▶ _To do_
The lines from the start of the records through the one containing "One run is the wall time to compute the 16-atom" are to be restated word for word; please include both ends.

============================================================

Ta3NbRu4 (P4/mmm)

The starting structure is that of TaRu (P4/mmm), with 1/4 of the Ta replaced by Nb in one ordered arrangement.

Method
Structure relaxed by r2SCAN in our DFT code. Relaxed separately: PBEsol (our DFT code), the machine-learned potential MACE-MPA-0 and the hybrid HSE06 (our DFT code).

Computing times, on virtual CPUs of a shared AMD EPYC server
Method | k-points | One run
r2SCAN (our DFT code) | 11×11×1 | 71 s on 1 CPU
r2SCAN (VASP) | 11×11×1 | not given
PBEsol (our DFT code) | 11×11×1 | 34 s on 1 CPU
OFR2 (VASP) | 11×11×1 | not given
r2SCAN+rVV10 (our DFT code) | 11×11×1 | 53 s on 1 CPU
HSE06 (our DFT code) | 10×10×1 | 45 s on 8 CPUs
MACE-MPA-0 | n/a | under 1 s on 1 CPU
One run is the wall time to compute the 16-atom cell from scratch, at fixed geometry with those k-points, plus any analysis of its bands, orbitals and charges, which differs between methods.

HSE06 tends to make a metal's bands too wide and its moments too large, so a GGA is often nearer to measurement. The density of states is a broadened average over interpolated bands, and can be 20% or more from the value at the Fermi level itself. The k-mesh alone can make changes of about 3% in the density of states, so its trend here is hardly resolved.

Structure
{"space_group": "P4/mmm (No. 123)", "abc_angstrom": [3.044, 3.044, 27.341], "angles": [90, 90, 90], "sites": [["Nb", "2h", 0.5, 0.5, 0.3746], ["Ru", "2g", 0, 0, 0.0585], ["Ru", "2g", 0, 0, 0.1902], ["Ru", "2g", 0, 0, 0.3059], ["Ru", "2g", 0, 0, 0.4426], ["Ta", "1c", 0.5, 0.5, 0], ["Ta", "2h", 0.5, 0.5, 0.1247], ["Ta", "2h", 0.5, 0.5, 0.2492], ["Ta", "1d", 0.5, 0.5, 0.5]]}

Stability
At 0 K, PBEsol finds no imaginary vibration at the zone centre.

Properties
Property | r2SCAN | PBEsol | MACE-MPA-0 | HSE06
Formation energy (eV/atom) | −0.341 | −0.273 | −0.297 | −0.462
Bulk modulus (GPa) | n/a | 260 | 208 | n/a
Density of states within 0.4 eV of E_F (states/eV per atom) | 0.77 | 0.85 | n/a | 0.59
Shear modulus (GPa) | n/a | 85 | 66 | n/a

Computed properties of AsVO4 (I41/amd)

This crystal was derived from BiVO4 (I41/amd) by replacing Bi by As.

We optimised the atoms and lattice with plane-wave r2SCAN in our DFT code, keeping the symmetry. We then ran the hybrid HSE06 (VASP) on the result. For comparison we relaxed it with PBEsol (our DFT code).

Computing times, on virtual CPUs of a shared AMD EPYC server
Method | k-points | One run
r2SCAN (our DFT code) | 6×6×6 | 34 s on 1 CPU
r2SCAN (VASP) | 6×6×6 | not given
PBEsol (our DFT code) | 6×6×6 | 23 s on 1 CPU
rSCAN (VASP) | 6×6×6 | not given
r2SCAN+SOC (VASP) | 6×6×6 | not given
mTASK (VASP) | 6×6×6 | not given
HSE06 (VASP) | 6×6×6 | not given
HSE06 (our DFT code) | 6×6×6 | 52 s on 4 CPUs
One run is the wall time to compute the 12-atom cell from scratch, at fixed geometry with those k-points, plus any analysis of its bands, orbitals and charges, which differs between methods. HSE06 (VASP) takes its exact exchange from every second k-point along each axis.

A machine-learned potential finds that this structure, once disturbed, distorts and gains at least 156 meV per atom.

The crystal is tetragonal (I41/amd). Its primitive cell in extended XYZ format, in Å:
12
Lattice="-3.3748 3.3748 3.1383 3.3748 -3.3748 3.1383 3.3748 3.3748 -3.1383" pbc="T T T"
O 3.375 2.052 -1.088
O 3.375 1.323 2.657
O 4.697 0 0.481
O 2.052 3.375 1.088
O 0 1.323 2.051
O 3.375 -1.323 2.657
O 2.052 0 0.481
O 1.323 0 4.226
V 0 0 3.138
V 3.375 0 1.569
As 0 3.375 1.569
As 0 0 0

V has 4 O at 1.71 Å; As has 8 O at 2.11 to 2.44 Å.

At 0 K, PBEsol finds it unstable, with imaginary vibration at the zone centre (down to 234i cm⁻¹).

Property | Method and value
Band gap (eV) | r2SCAN gives 1.67, HSE06 gives 2.49, PBEsol gives 1.54
Formation energy (eV/atom) | r2SCAN gives −1.703, PBEsol gives −1.690
Volume per atom (Å³) | r2SCAN gives 11.91, PBEsol gives 11.85
Harmonic-mean electron mass (m_e) | r2SCAN gives 0.743, PBEsol gives 0.768
Harmonic-mean hole mass (m_e) | r2SCAN gives 0.52, PBEsol gives 0.54
Highest TO phonon at Γ (cm⁻¹) | PBEsol gives 863

In r2SCAN the gap is direct; the valence edge is mainly O p and As s; the conduction edge is mainly V d.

Computed properties of Mg5STe2Se2 (Cm)

Mg5STe2Se2 was modelled from Cd5SSe4 (Imm2; itself made from CdSe by substitution) by replacing Cd by Mg, then replacing 50% of the Se by Te in an ordered pattern.

Structure relaxed by HSE06 in the program VASP. Also run on that structure: G0W0@r2SCAN (VASP).

Computing times, on virtual CPUs of a shared Intel Xeon server
Method | k-points | One run
HSE06 (VASP) | 4×4×4 | 6.7 min on 16 CPUs
r2SCAN (VASP) | 6×6×6 | 6 min on 2 CPUs
SCAN (VASP) | 6×6×6 | 6.5 min on 1 CPU
TASK (VASP) | 6×6×6 | 8 min on 1 CPU
DD-PBE0 (VASP) | 3×3×3 | 2.6 min on 4 CPUs
G0W0@r2SCAN (VASP) | 3×3×3 | 16 min on 16 CPUs
evGW0@r2SCAN (VASP) | 2×2×2 | 5.7 min on 16 CPUs
One run is the wall time to compute the 10-atom cell from scratch, at fixed geometry with those k-points, plus any analysis of its bands, orbitals and charges, which differs between methods. One run of DD-PBE0 (VASP) leaves out the run for its permittivity. Semilocal runs correct the energies, forces and stresses of HSE06 (VASP) for a coarse k-mesh, and a single run's time leaves them out.

The G0W0@r2SCAN gap is rough, as its basis and k-mesh aren't fully converged. Spin-orbit coupling is left out of the properties listed below, though the crystal holds Te. The formation energy's elemental references include the S8 molecule. The HSE06 k-mesh is coarse, which can put its gap about 0.05 eV off.

data_Mg5STe2Se2
_symmetry_space_group_name_H-M 'Cm'
_symmetry_Int_Tables_number 8
_cell_length_a 22.42
_cell_length_b 4.304
_cell_length_c 6.058
_cell_angle_alpha 90
_cell_angle_beta 105.68
_cell_angle_gamma 90
loop_
_atom_site_label
_atom_site_fract_x
_atom_site_fract_y
_atom_site_fract_z
S1 0.9987 0 0.7483
Se1 0.1982 0 0.9453
Te1 0.5945 0 0.3468
Se2 0.4033 0 0.1548
Te2 0.8053 0 0.5577
Mg1 0.7 0 0.7105
Mg2 0.0955 0 0.0636
Mg3 0.4926 0 0.5278
Mg4 0.9118 0 0.9255
Mg5 0.3001 0 0.2697

Property | Method and value
Band gap (eV) | HSE06 gives 2.88, G0W0@r2SCAN gives 3.62
Formation energy (eV/atom) | HSE06 gives −1.265
Volume per atom (Å³) | HSE06 gives 28.14

In HSE06 the gap is nearly direct; the valence edge is mainly Te p; the conduction edge is mainly Mg s, Te s and Se s. The self-consistent evGW0@r2SCAN in the program VASP gives a band gap of 3.66 eV. LDA in the program GPAW disagrees on the band gap, giving 1.81 eV. Local-orbital WC in the program GPAW disagrees on the band gap, giving 1.82 eV.

At 0 K, the machine-learned potential PET-MAD-S 1.6 finds no imaginary vibration in a supercell of 80 atoms. Its HSE06 energy of mixing from Mg5SSe4 and Mg5STe4 in the Imm2 structure is +10 meV/atom.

============================================================

▶ _Result of this task_
Ta3NbRu4 (P4/mmm)

The starting structure is that of TaRu (P4/mmm), with 1/4 of the Ta replaced by Nb in one ordered arrangement.

Method
Structure relaxed by r2SCAN in our DFT code. Relaxed separately: PBEsol (our DFT code), the machine-learned potential MACE-MPA-0 and the hybrid HSE06 (our DFT code).

Computing times, on virtual CPUs of a shared AMD EPYC server
Method | k-points | One run
r2SCAN (our DFT code) | 11×11×1 | 71 s on 1 CPU
r2SCAN (VASP) | 11×11×1 | not given
PBEsol (our DFT code) | 11×11×1 | 34 s on 1 CPU
OFR2 (VASP) | 11×11×1 | not given
r2SCAN+rVV10 (our DFT code) | 11×11×1 | 53 s on 1 CPU
HSE06 (our DFT code) | 10×10×1 | 45 s on 8 CPUs
MACE-MPA-0 | n/a | under 1 s on 1 CPU
One run is the wall time to compute the 16-atom cell from scratch, at fixed geometry with those k-points, plus any analysis of its bands, orbitals and charges, which differs between methods.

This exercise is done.